Using the message thread about SMP, explain why only one interrupt can be served concurrently. Write one to three sentences.

**Text provided**
_ _ _ _ _

Re: SMP on IBM eseriesand amd64

Lukáš Macura
Thank you to your answer, now I know that it has no sense to compile
some new kernels and spend my time :)

Our machine is used as firewall, so we really need to pin irqs to both
cpu and to utilise both CPUs.

In this situation, we do not achieve even 100mbit throughput :( Do you
think it is normal? Is there any other optimalization ? Is ther
possibility to use first cpu for kernel and interrupts and second for
applications? Now only one cpu is utilized..

Thank you!
Lukas

On Po, 2006-06-12 at 09:04 +0200, Niklas Hallqvist wrote:

> Hi!
>
> Unfortunately, you seem to have an application where OpenBSD is an
> inferior choice.
> The design-goals behind SMP was to be able to utilize extra CPUs without
> adding too
> much complexity (believe me, it is complex enough anyway).  This is why
> we chose the
> so-called biglock approach, i.e. only one CPU can execute kernel code at
> any given time.
> Interrupts are kernel code, thus only one interrupt can be served
> concurrently.  Furthermore,
> at this point only the boot processor can execute interrupts (except
> timer which are cpu-local
> and thus can occur on all CPUs), which means high-interrupt pressure
> will clog one singe CPU.

_ _ _ _ _

**Extracted material**
O 7.84 0.549 8.039
C 8.28 7.913 8.037
O 2.877 1.813 8.196
Si 3.846 0.544 8.408
Si 1.387 2.409 8.424
O 1.22 7.674 8.38
O 3.804 7.128 8.606
Si 9.747 7.094 8.735
Si 6.779 11.25 8.663
H 7.544 8.093 8.829
O 10.342 3.208 8.852
O 3.011 10.914 8.892
H 10.59 10.367 8.957
H 9.943 0.422 9.135
O 1.652 3.877 9.068
H 5.771 1.841 9.235
O 9.277 5.614 9.205
C 5.395 0.821 9.396
O 0.568 1.422 9.425
Si 2.423 7.415 9.418
C 10.366 11.237 9.588
Si 10.193 4.467 9.892
O 7.611 10.523 9.864
O 11.643 5.214 10.043
O 10.457 7.881 9.979
Si 1.095 4.816 10.25
O 2.631 8.741 10.33
Si 2.494 10.357 10.31
O 2.03 6.145 10.359
Si 11.909 0.366 10.502
H 5.176 0.729 10.466
O 0.937 10.766 10.525
Si 8.983 10.785 10.744
H 8.847 3.165 11.477
C 9.511 4.038 11.549
Si 10.026 8.009 11.541
O 3.411 10.992 11.5
O 1.052 3.953 11.6
H 6.411 6.041 11.639
H 6.513 4.29 11.697
O 9.376 9.495 11.676
O 11.487 1.135 11.866

A cell of the film with the gas or its products, at a minimum along the reaction's path (16 C, 35 H, 1 N, 48 O and 32 Si atoms), relaxed in r2SCAN+rVV10:
132
Lattice="11.7516 0.0653 0.281 0.067 12.158 -0.0849 0.2799 -0.0834 11.991" pbc="T T T"
Si 5.651 5.691 0.11
H 5.138 3.32 0.154
O 7.255 6.027 0.165
H 4.805 7.989 0.181
C 4.519 11.664 0.194
H 5.084 0.4 0.369
O 1.937 0.616 0.636
Si 2.81 6.58 0.576
C 4.582 7.074 0.747
Si 8.172 7.245 0.736
O 7.275 10.477 0.916
C 5.258 4.065 0.954
Si 1.676 2.153 1.063
O 0.151 10.879 1.14
O 1.747 7.665 1.185
O 2.688 5.213 1.482
H 6.109 3.732 1.563
O 9.441 6.672 1.564
Si 10.299 11.163 1.556
H 9.397 1.321 1.788
O 0.283 2.228 1.845
H 4.753 7.3 1.805
O 7.194 8.041 1.79
Si 4.2 11.011 1.899
O 2.917 2.656 1.977
Si 3.719 4.069 2.001
O 2.675 10.498 2.023
Si 6.756 9.558 2.148
O 5.164 9.734 2.263
O 9.76 9.886 2.438
C 9.815 0.599 2.502
Si 1.126 10.719 2.454
Si 1.157 7.778 2.698
H 6.806 6.604 2.983
O 4.511 12.138 3.024
Si 10.056 6.53 3.076
O 11.648 6.838 3.091
O 0.682 9.277 3.09
H 9.031 0.395 3.244
Si 11.306 1.397 3.31
H 7.491 5.166 3.407
H 5.866 5.332 3.407
O 9.828 4.971 3.525
O 4.123 4.342 3.56
N 6.734 5.815 3.619
O 7.458 9.89 3.574
C 0.735 -0.001 3.651
O 2.368 7.401 3.704
Si 9.034 9.468 3.831
H 1.679 0.494 3.92
C 9.219 7.685 4.249
H 8.223 7.28 4.474
H 0.404 11.785 4.522
H 0.367 2.796 4.632
Si 4.534 0.438 4.653
O 4.013 1.982 4.715
C 11.067 2.575 4.732
Si 4.599 3.467 4.845
H 4.976 6.861 4.841
H 6.984 0.716 4.912
O 6.22 3.365 4.9
Si 10.085 4.13 4.905
O 9.568 10.386 5.064
H 9.806 7.606 5.173
Si 2.574 7.086 5.279
H 6.471 11.296 5.352
C 6.181 0.214 5.464
O 1.718 5.724 5.544
O 3.51 11.791 5.494
H 10.788 1.975 5.611
O 8.676 3.745 5.603
C 4.345 6.983 5.73
O 10.857 5.188 5.893
Si 7.167 3.74 6.204
O 4.147 4.202 6.211
H 4.625 7.94 6.19
O 1.921 8.245 6.232
H 7.113 6.19 6.388
Si 0.472 5.27 6.473
O 11.131 8.9 6.632
Si 10.103 10.151 6.577
Si 4.798 5.585 6.847
O 1.986 1.395 6.945
C 6.649 5.368 6.944
O 0.859 3.799 7.009
O 10.918 11.506 6.974
Si 3.115 0.235 7.059
Si 6.104 0.816 7.237
Si 0.637 8.266 7.221
H 7.866 9.4 7.281
C 6.956 2.439 7.525
O 4.505 0.86 7.635
Si 0.961 2.379 7.712
C 0.26 6.546 7.8
C 8.739 9.828 7.79
H 7.959 2.189 7.904
O 2.616 11.2 7.892
O 11.233 1.764 8.036
H 6.993 5.413 7.986
O 6.866 11.908 8.193
O 4.095 5.781 8.309
Si 10.847 0.244 8.418
H 6.44 2.91 8.376
H 11.013 6.554 8.531
H 9.118 9.041 8.457
O 0.935 9.255 8.48
H 0.984 6.31 8.592
Si 8.195 11.26 8.831
O 9.347 0.197 9.022
Si 1.531 10.689 8.989
O 1.435 2.602 9.227
O 12.027 11.805 9.352
Si 4.035 5.264 9.842
O 3.767 3.654 9.877
Si 2.641 2.573 10.277
H 2.562 7.153 10.3
O 3.314 1.098 10.357
O 7.875 10.79 10.353
O 5.508 5.485 10.513
H 8.384 8.015 10.478
H 3.163 9.773 10.459
C 2.381 10.534 10.606
H 1.755 5.636 10.703
C 2.711 6.172 10.777
H 10.003 8.224 11.147
C 8.934 8.333 11.375
H 1.691 10.133 11.359
Si 3.206 12.024 11.356
H 5.376 10.864 11.592
O 1.963 2.963 11.699
Si 8.583 10.144 11.66
O 9.949 10.941 12.047

A cell of the film with the gas or its products, at a minimum along the reaction's path (16 C, 35 H, 1 N, 48 O and 32 Si atoms), relaxed in r2SCAN+rVV10:
132
Lattice="11.7516 0.0653 0.281 0.067 12.158 -0.0849 0.2799 -0.0834 11.991" pbc="T T T"
H 4.717 7.953 0.186
C 4.502 11.79 0.231
O 7.085 5.884 0.255
H 5.014 0.558 0.444
Si 2.659 6.618 0.443
O 1.845 0.617 0.598
C 4.44 7.03 0.714
Si 8.013 7.105 0.815
C 4.957 4.004 0.878
O 7.247 10.342 0.904
Si 1.485 2.12 1.07
O 1.616 7.685 1.124
O 2.42 5.203 1.245
O 0.148 10.798 1.199
H 5.783 3.558 1.44
O 9.293 6.538 1.635
Si 10.286 11.01 1.602
H 9.271 1.128 1.816
O 0.068 2.123 1.807
H 4.582 7.225 1.783
Si 3.423 4.109 1.915
O 7.052 7.91 1.873
Si 4.242 11.083 1.937
O 2.629 2.698 2.068
Si 6.677 9.463 2.144
O 2.698 10.653 2.131
O 5.091 9.7 2.196
C 9.715 0.432 2.54
O 9.755 9.725 2.484
Si 1.128 10.712 2.518
Si 1.1 7.736 2.673
H 5.826 5.57 2.944
O 4.79 12.121 3.05
Si 9.949 6.473 3.133
O 11.531 6.864 3.081
O 0.762 9.245 3.151
H 8.931 0.193 3.27
Si 11.168 1.314 3.332
O 3.758 4.599 3.461
H 7.263 4.847 3.46
N 6.259 4.923 3.583
O 2.351 7.243 3.598
O 7.389 9.854 3.553
C 0.651 -0.022 3.699
O 9.703 4.933 3.654
Si 8.941 9.395 3.854
H 1.578 0.493 3.991
O 4.843 2.335 4.104
H 3.024 4.657 4.104
C 9.053 7.608 4.29
H 8.033 7.213 4.401
Si 4.914 0.767 4.529
Si 5.482 3.768 4.577
H 0.301 11.76 4.56
H 0.218 2.524 4.81
C 10.917 2.479 4.773
H 5.219 6.992 4.762
Si 10.212 4.176 5.02
H 7.337 0.74 5.063
O 9.483 10.333 5.065
Si 2.776 7.108 5.164
O 6.885 3.243 5.277
H 9.553 7.493 5.263
O 3.641 0.295 5.462
C 6.426 0.371 5.547
H 6.57 11.431 5.492
H 10.478 1.871 5.576
O 11.312 5.258 5.569
O 2.11 5.671 5.614
C 4.56 7.103 5.633
O 4.619 4.323 5.872
O 2.06 8.292 6.02
H 4.784 8.075 6.09
O 9.117 4.085 6.219
Si 0.719 5.337 6.396
O 11.261 8.974 6.491
Si 10.141 10.142 6.532
Si 7.553 3.832 6.634
H 7.387 6.264 6.596
Si 5.005 5.655 6.747
O 10.905 11.54 6.876
Si 3.347 0.551 7.036
Si 0.802 8.364 7.038
O 2.177 1.664 7.091
O 0.87 3.905 7.097
C 6.826 5.492 7.142
Si 6.346 0.947 7.342
H 8.003 9.279 7.396
C 0.405 6.667 7.641
O 4.738 1.057 7.709
O 2.848 11.381 7.701
Si 0.959 2.468 7.763
C 8.882 9.769 7.835
O 11.28 1.772 7.901
C 7.27 2.488 7.893
O 4.124 5.706 8.141
H 7.005 5.664 8.212
O 1.197 9.373 8.248
O 7.029 11.901 8.208
Si 10.938 0.252 8.329
H 8.226 2.153 8.318
H 11.126 6.671 8.291
H 1.067 6.443 8.487
H 9.337 9.033 8.514
H 6.699 2.891 8.744
Si 1.765 10.807 8.783
Si 8.329 11.212 8.863
O 0.472 11.804 8.882
O 9.506 0.127 9.075
O 1.226 2.631 9.333
Si 3.961 5.326 9.712
O 3.553 3.757 9.848
H 2.616 7.355 10.165
Si 2.492 2.644 10.315
O 3.262 1.214 10.373
H 1.677 5.886 10.435
H 3.31 9.875 10.385
O 7.959 10.704 10.36
O 5.414 5.484 10.454
H 8.22 7.864 10.539
Hg -5.078 -0.01 -14.846
O -8.575 -6.046 -13.384
O -10.776 -4.415 -13.361
O -5.741 -4.396 -13.441
O -0.621 -4.399 -13.44
O -13.618 -2.742 -13.378
O -8.561 -2.74 -13.37
O -3.484 -2.723 -13.432
O 1.602 -2.737 -13.394
O -11.118 -1.656 -13.36
O -16.181 -1.649 -13.423
O -6.053 -1.633 -13.41
O -0.953 -1.614 -13.409
O -8.248 -0.023 -13.396
O -3.175 -0.008 -13.403
O -6.014 1.648 -13.428
Ge -5.079 -5.847 -12.399
Te -5.082 -2.929 -12.373
Te -0.011 -2.925 -12.356
Ge -2.537 -1.466 -12.355
Te -7.606 1.46 -12.356
Ge -5.077 2.932 -12.378
Te -10.151 -2.937 -12.304
Te 5.081 -2.942 -12.339
Ge -12.694 -1.467 -12.312
Ge -7.616 -1.465 -12.333
Ge 2.541 -1.478 -12.32
Te -2.543 1.469 -12.338
O -4.128 -7.117 -11.351
O -1.567 -6.034 -11.351
O -6.631 -6.035 -11.305
O -4.437 -4.41 -11.332
O 0.633 -4.416 -11.317
O -1.617 -2.764 -11.302
O 3.486 -2.757 -11.267
O -6.665 -2.737 -11.288
O 0.961 -1.66 -11.271
O -14.282 -1.62 -11.27
O -9.181 -1.642 -11.255
O -4.119 -1.643 -11.308
O -17.126 -0.005 -11.342
O -12.052 -0.008 -11.279
O -6.973 -0.012 -11.284
O -1.922 -0.017 -11.279
O -9.196 1.653 -11.29
O -4.151 1.662 -11.301
O -6.643 2.758 -11.316
O -9.508 -4.419 -11.25
O -11.751 -2.739 -11.244
Hg -7.573 -4.407 -9.866
Hg 2.512 -4.418 -9.868
Hg -10.149 0.014 -9.866
Hg -5.068 0.006 -9.865
Hg -0.016 -0.016 -9.87
Hg -2.575 -4.52 -9.813
Hg -15.303 0.1 -9.811
O -6.032 -7.12 -8.496
O -3.495 -6.06 -8.466
O -8.58 -6.034 -8.472
O -10.78 -4.407 -8.47
O -5.7 -4.418 -8.463
O -0.616 -4.397 -8.493
O 4.429 -4.404 -8.472
O -13.616 -2.748 -8.466
O -8.549 -2.741 -8.476
O -3.479 -2.737 -8.472
O 1.598 -2.729 -8.471
O -16.178 -1.666 -8.496
O -6.04 -1.653 -8.474
O -11.109 -1.648 -8.472
O -0.962 -1.644 -8.467
O -13.305 -0.018 -8.473
O -8.235 -0.016 -8.472
O -3.159 -0.025 -8.473
O -11.09 1.665 -8.471
O -6.003 1.658 -8.466
O -8.576 2.742 -8.479
Te -7.599 -7.317 -7.416
Ge -4.999 -5.902 -7.414
Te -10.142 -2.931 -7.414
Te -5.072 -2.943 -7.411
Te -0.001 -2.946 -7.411
Ge -12.686 -1.463 -7.413
Ge -7.608 -1.468 -7.416
Ge -2.539 -1.477 -7.41
Ge 2.536 -1.465 -7.411
Ge -17.752 -1.383 -7.416
Te -7.596 1.47 -7.416
Te -2.547 1.469 -7.416
O -6.635 -6.037 -6.364
O -9.511 -4.407 -6.351
O -11.737 -2.736 -6.354
O -6.674 -2.734 -6.355
O 3.48 -2.731 -6.353
O -14.247 -1.65 -6.353
O -9.183 -1.642 -6.358
O -4.118 -1.638 -6.354
O 0.966 -1.648 -6.355
O -12.039 -0.016 -6.36
O -6.983 -0.023 -6.356
O -1.917 -0.017 -6.355
O -4.138 1.662 -6.363
O -4.459 -4.399 -6.332
O -1.593 -2.733 -6.349
Hg -7.58 -4.419 -4.961
Hg -5.064 0.03 -4.959
Hg -0.017 -0.007 -4.961
O -10.779 -4.41 -3.573
O -8.538 -2.737 -3.577
O -11.114 -1.635 -3.583
O -6.016 -1.645 -3.559
O -5.699 -4.422 -3.522
O -3.449 -2.769 -3.532
O -13.63 -2.74 -3.548
O -0.96 -1.652 -3.537
O -3.163 -0.024 -3.522
Te -10.143 -2.922 -2.524
Te -5.057 -2.934 -2.488
Ge -7.595 -1.467 -2.507
Ge -2.525 -1.474 -2.471
O -6.662 -2.733 -1.443
O -4.1 -1.646 -1.42
O -1.865 -0.025 -1.411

_ _ _ _ _

**Task response**
Under the biglock approach, only one CPU can execute kernel code at any given time. Interrupts are kernel code, so only one of them can be served concurrently.